WGS kinetics over Pt-based trimetallic catalyst under realistic conditions

Abstract

The aim of this study is to obtain a reliable power law type kinetic expression under realistic conditions for water-gas shift reaction over 1Pt-0.5Re-1V/CeO2 catalyst to be used in designing the WGS unit of a small scale fuel processor. In this content, 1Pt-0.5Re1V/CeO2 catalyst was prepared using incipient-to-wetness impregnation method and the preliminary kinetic tests were conducted to determine kinetically controlled and mass transfer limitations free experimental conditions.
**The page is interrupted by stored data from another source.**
Calculated properties

## Ta2ZnAl [Amm2], +3% biaxial strain in the (001) plane, other dimensions held
r²SCAN results
remark: without LO-TO splitting
highest optical phonon frequency at Γ: 349 cm-1

## BeZn2S3 [P3m1]
r2SCAN0 results
computed electronic band gap: 4.98 eV

## vulcanite CuTe [Pmmn], +1.5% (001) biaxial strain
HSE06+D3(BJ) results
wavenumber of the lowest-lying optical phonon at the Brillouin zone centre (negative if imaginary): 71.41 cm-1

## Nb2MoIr [Fm-3m]
r²SCAN results
formation energy per atom: -0.34 eV per atom

## LuAgSSe [R-3m], (11-20)-plane biaxial strain: +3%, cell clamped out of plane
rev-vdW-DF2 results
computed lowest direct bandgap: 1.192 eV

## AgPt [P4/nmm], superlattice with 2/2 periodicity
r²SCAN results
average volume per atom: 16.1 Å3/atom

## PbBrI [R-3m], +2% (0001) biaxial strain
r2SCAN+D3(BJ) results
average volume per atom: 39.7 Å3/atom

## InAl2P2As [Cm]
r²SCAN results
wavenumber of the lowest-lying optical phonon at the Brillouin zone centre (negative if imaginary): 85.00 cm-1
lattice thermal conductivity at 300 K, averaged over x, y and z: 26.13 W/m-K
isotopically pure lattice thermal conductivity κ_pure at 300 K, averaged over x, y and z: 26.18 W/m-K

## Cd5ZnSSe5 [R3]
PET-OMAD-S (machine-learned potential) results
remark: without LO-TO splitting
highest optical phonon frequency at Γ: 272 cm-1

## ordered Na1.5Li0.5Te [P-4m2]
DFT-LDA results
wavenumber of the lowest-lying optical phonon at the Brillouin zone centre (negative if imaginary): 63.30 cm-1

## KVBrCl5 [Imm2]
r²SCAN results
formation energy per atom: -1.42 eV per atom

## SrY2P [R-3m]
DFT-LDA results
near-Fermi-level density of states (DOS, window half-width ≈ 0.2 eV): 1.070 states/eV per atom
mean Fermi velocity ⟨v_F⟩: 2.308 10⁵ m/s

## Mg2CuGaSe4 [I-42m], +1.6% axial strain in the [110] direction
GGA-PBEsol results
average volume per atom: 23.9 Å3/atom

## NiSe2 [P-3m1], -1.2% biaxial strain in the (0001) plane
rVV10 results
wavenumber of the lowest-lying optical phonon at the Brillouin zone centre (negative if imaginary): 119.2 cm-1

## BaPt3P [P4mm]
GGA-PBEsol results
remark: without LO-TO splitting
highest optical phonon frequency at Γ: 355 cm-1

## Au2SiSb [R3m], lattice fixed to that of Au2GaSb
r²SCAN results
near-Fermi-level density of states (DOS, window half-width ≈ 0.2 eV): 0.452 states/eV per atom
mean Fermi velocity ⟨v_F⟩: 9.088 10⁵ m/s
orientationally averaged unscreened plasma frequency: 7.271 eV
ab-plane unscreened plasma frequency: 7.195 eV
unscreened plasma frequency along c: 7.421 eV
ρ_0λ averaged over transport directions: 9.480 10⁻¹⁶ Ω m²

## ordered InP0.6Sb0.4 [I-4m2]
M06 results
computed electronic band gap: 0.63 eV

## K2LiAlH6 [Fm-3m], (001)-plane biaxial strain: +1.6%, cell clamped out of plane
r²SCAN results
strain-induced change in total energy: 1.343 meV atom⁻¹
mean in-plane normal stress in the tension-positive convention: 1.096 GPa

## Ni2AgAl3 [Cmmm]
MACE-MPA-0 (machine-learned potential) results
wavenumber of the lowest-lying optical phonon at the Brillouin zone centre (negative if imaginary): 37.91 cm-1

## HfV5 [P-3m1], lattice fixed to that of NbV5
BEEF-vdW results
near-Fermi-level density of states (DOS, window half-width ≈ 0.2 eV): 1.646 states/eV per atom

## AgC2S2O6F6 [P-1]
DFT-LDA results
computed electronic band gap: 0.00 eV

## CsKAg2ZrS4 [P2]
MACE-MPA-0 (machine-learned potential) results
formation energy per atom: -1.02 eV per atom

## ordered Sn0.5Ge1.5C [Cm]
r²SCAN results
wavenumber of the lowest-lying optical phonon at the Brillouin zone centre (negative if imaginary): 73.77 cm-1

## zinc-blende GaN, +1.2% (110) biaxial strain
PBEsol+D3(BJ) results
computed lowest direct bandgap: 1.613 eV
measured: unstrained GaN (zincblende, F-43m): band gap = 3.3 eV (low temperature)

Simulation summary

the relaxation of a second structure type (r2SCAN) predicts that cubic Mg₂Si has a calculated change of the functional's gap to the rutile form of -0.44 eV and a change of volume to the rutile form of 15.6 %.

First-principles data

Calculations on AsGa2In2N3 [Pmm2] with LDA yield a formation energy of -0.33 eV atom⁻¹. Calculations on ZrCr2MoN4 [P3m1] (P3m1 order with 6% unlike pairs) with LDA yield a formation energy of -0.99 eV atom⁻¹. With LDA, we obtain for SSeZr [P3m1] a formation energy of -1.54 eV atom⁻¹. With MACE-MPA-0 (machine-learned potential), we obtain for CCrNb [P4/nmm] a formation energy of -0.39 eV atom⁻¹. Calculations on C4HfNbTa2V2 [Pm] with LDA (remark: doubtful: it includes the strain energy of another functional's geometry) yield a formation energy of -0.57 eV atom⁻¹. With PW91, we obtain for Pt3Sn7 [Im-3m] (remark: doubtful: it includes the strain energy of another functional's geometry) a formation energy of -0.26 eV atom⁻¹. Calculations on Cd4HgS5 [I-4] with MACE-MPA-0 (machine-learned potential) yield a formation energy of -0.54 eV atom⁻¹. With MACE-MPA-0 (machine-learned potential), we obtain for ThSi [Pm-3m] a formation energy of -0.43 eV atom⁻¹. Experimentally, ThSi (orthorhombic, Pnma) has a formation enthalpy of -128 kJ/mol (298 K).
{"compound": "Al4TeSeS2", "space_group": "P3m1, no. 156", "system": "at 1.5 gigapascals", "method": "r²SCAN+D3(BJ)", "remark": "without LO-TO splitting", "top zone-centre optical mode [cm-1]": 480}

Computed values

compound	space group	system	functional	remark	result
La4Ga3Sn	Pmm2, #25	V_Ga^{×} (site 1 of 3), 32-atom cell	HSE12s	-	electronic density of states near the Fermi level (within about 0.4 eV) 0.834 states/eV per atom
Sc2Cd	Fmmm, #69	-	HSE06 hybrid DFT	-	calculated E_gap 0.00 eV
Sc3TiN4	Cmmm, #65	C_N (next to 5 Sc and 1 Ti), 1 in 16	DFT (PBEsol)	-	electronic density of states near the Fermi level (within about 0.4 eV) 0.159 states/eV per atom
ordered Sr0.8Ca0.2S	I4/mmm, #139	(100) facet, 6.3 Å film	r2SCAN meta-GGA	-	ionisation energy 3.90 eV
tetragonal PbTiO3	-	Ru_Pb, 1 in 8	WC	doubtful	calculated maximum bandgap in the neighbourhood of the Fermi energy 0.646 eV
WCr3	P4/mmm, #123	-	r²SCAN+rVV10	doubtful	electronic density of states near the Fermi level (within about 0.4 eV) 0.268 states/eV per atom; DOS spin polarization near EF -20.18 %; maximum atom-resolved spin moment 2.527 μ_B
Zr5Sn3C	P63/mcm	In substituting for Sn, 1 in 12	HSE06 hybrid DFT	-	electronic density of states near the Fermi level (within about 0.4 eV) 0.456 states/eV per atom
FeCoPtNi	R3m, #160	(11-20) facet, 7.8 Å film	vdW-DF-C09	-	WF 4.57 eV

Q: What does mTASK give for CsK2Ag2H5 in C2/m?
A: The calculated VBM–CBM gap is 1.2 eV.

Q: What does rev-vdW-DF2 give for 2H-WTe2 in P63/mmc (-1% uniaxial strain along [0001])?
A: The wavenumber of the lowest-lying optical phonon at the Brillouin zone centre (negative if imaginary) is 24.39 1/cm, the directionally averaged lattice thermal conductivity κL at 300 K is 15.42 W m-1 K-1, the lattice thermal conductivity perpendicular to the c axis at 300 K is 21.67 W m-1 K-1, the κL,c(300 K) is 2.922 W m-1 K-1 and the mean κ_lat of the monoisotopic crystal at T = 300 K is 15.89 W m-1 K-1.

Q: What does LDA give for cubic magnesium germanide (remark: doubtful: the gap is so narrow that the bands may be crossed or inverted)?
A: The calculated minimum vertical band gap is 1.162 eV.
As measured, it has a smallest direct gap of 1.64 eV (antifluorite, E0 transition at k = 0, tentative assignment, electroreflectance).

Task: estimate the PET-OMat-S (machine-learned potential) result for Mg2LaAs2 in P-3m1, No. 164.
Answer: V/N 24 Å³ per atom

First-principles data

A Si atom (in C4H12NSi; bonded to 2 H and N, and to O of the surface) of the adsorbed product of the step O-H* + SiH2(NHtBu)2 → O-SiH2(NHtBu)* + tBuNH2 on α-cristobalite SiO2(101) with 4.9 single silanols per nm² (coverage 0.61 per nm²) was studied in HSE06 ΔSCF on r²SCAN+rVV10 geometries (remark: not checked against measurements; the product may have lower forms), where its core-level Si 2p3/2 binding-energy shift (relative to Si bonded to 2 H and 2 N in gaseous SiH2(NHtBu)2) equals 1.12 eV.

Computed values

At the r2SCAN+rVV10 level, WMoN4H4 in #187 shows a shear modulus of 77 GPa and a Young's modulus of 183 GPa.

Computed values

[DFT (LDA)] LiC (Immm): mean electron effective mass = 0.54 electron masses
[DFT-PBE] Na2KS3 (Amm2), +1.5% uniaxial strain along [100]: mean electron effective mass = 0.51 electron masses
[DFT-PBEsol] AlGa2InO6 (R3), +1.5% uniaxial strain along [1-100]: mean electron effective mass = 0.24 electron masses
[DFT-PBE] Ta2ScYO8 (P2) (remark: doubtful): mean electron effective mass = 1.79 electron masses
[MS2] beta-quartz germanium(IV) oxide, at 4 GPa: mean electron effective mass = 0.39 electron masses
[optB88-vdW] ordered MoS1.75Se0.25 (P3m1), at 1 GPa: mean electron effective mass = 0.63 electron masses
[DFT-PBEsol] magnesium germanium nitride (R3m) (remark: doubtful: the gap is so narrow that the bands may be inverted): mean electron effective mass = 0.10 electron masses
[r2SCAN+D3(BJ)] SnZrSSe3 (P3m1), -2.4% biaxial strain in the (0001) plane: mean electron effective mass = 0.42 electron masses
[GFN1-xTB (tight binding)] GeSi5C6 (P3m1): mean electron effective mass = 0.66 electron masses
[GFN1-xTB (tight binding)] PtZrS2Se2, two-dimensional (2D) nanosheet, +3% uniaxial strain in its plane, at right angles to a shortest lattice vector (remark: doubtful): mean electron effective mass = 0.62 electron masses
[DFT-PBEsol] Ta3NbO10 (Amm2), +1% uniaxial strain along [100]: mean electron effective mass = 0.83 electron masses
[WC] titanium orthosilicate (Cmmm): mean electron effective mass = 0.80 electron masses
[DFT-PBEsol] Al2GaP3 (P3m1), -1.5% biaxial strain in the (11-20) plane: mean electron effective mass = 0.33 electron masses
[DFT-PBE] Pb4SSeTe2 (Pmm2), -1.6% biaxial strain in the (001) plane (remark: doubtful: the result may have an error that comes from the set-up or the analysis): mean electron effective mass = 0.13 electron masses
[DFT-PBE] SnSi2C3 (Cm), +0.75% biaxial strain in the (001) plane: mean electron effective mass = 0.32 electron masses
[DFT-PBE] YScLi2S4 (C2/m) (remark: doubtful): mean electron effective mass = 0.55 electron masses
[rSCAN] ZrSiC2 (R3m), +0.8% uniaxial strain along [0001]: mean electron effective mass = 0.51 electron masses
[vdW-DF-cx] ordered In0.25Ga0.75S (P3m1): mean electron effective mass = 0.19 electron masses
[DFT-PBE] GeHf5N8 (I-4): mean electron effective mass = 0.67 electron masses
[DFT-PBEsol] bismuth oxyselenide (I4/mmm), at 1.5 GPa: mean electron effective mass = 0.16 electron masses [experiment: Bi2O2Se (tetragonal anti-ThCr2Si2 type, I4/mmm) at ambient pressure: electron mass 0.17 m_e (single crystal, in the basal plane, Shubnikov-de Haas)]
[DFT-r2SCAN] CdAlS2Cl (P2/m): mean electron effective mass = 0.28 electron masses
[DFT-PBEsol] cubic strontium zirconium trioxide: mean electron effective mass = 0.49 electron masses
[DFT-r2SCAN] ordered ZnS0.625Se0.375 (P3m1): mean electron effective mass = 0.17 electron masses
[DFT-r2SCAN] RbCs2AsBr6 (Fm-3m), +0.5% biaxial strain in the (001) plane: mean electron effective mass = 0.53 electron masses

The kinetic experiments were performed at 350 °C and atmospheric pressure with S/C feed ratio ranging from 15 to 45. 17 pairs of kinetic experiments were conducted according to an experimental design having partial pressures of carbon monoxide, steam, hydrogen, carbon dioxide and methane, and residence time, W/F, as the parameters. Experimental rate data were used to estimate kinetic parameters of the power-law kinetic model by using the method of initial rates. WGS reaction orders were estimated as 0.82, 0.31, -0.29 and -0.35 for carbon monoxide, steam, hydrogen and carbon dioxide, respectively, by using non-linear regression analysis in MATLABTM within ±6% error margin. Results indicated that the reaction rate increased with an increase in the concentration of CO and H2O in the feed stream, while it decreased slightly with the addition of H2 and CO2. In addition, the effect of methane presence in the feed on WGS kinetics was investigated, and the kinetic reaction rate was found to be practically independent of the concentration of CH4 in the feed stream as there was no change in the predicted reaction orders of CO, steam, H2 and CO2 in the absence and presence of methane term in the rate expression. The apparent activation energy and the frequency factor were calculated as 28.21 kJ mol-1 and 29.09 μmol mgcat-1 s-1 kPa-0.49, respectively in a temperature range of 300-350 ºC.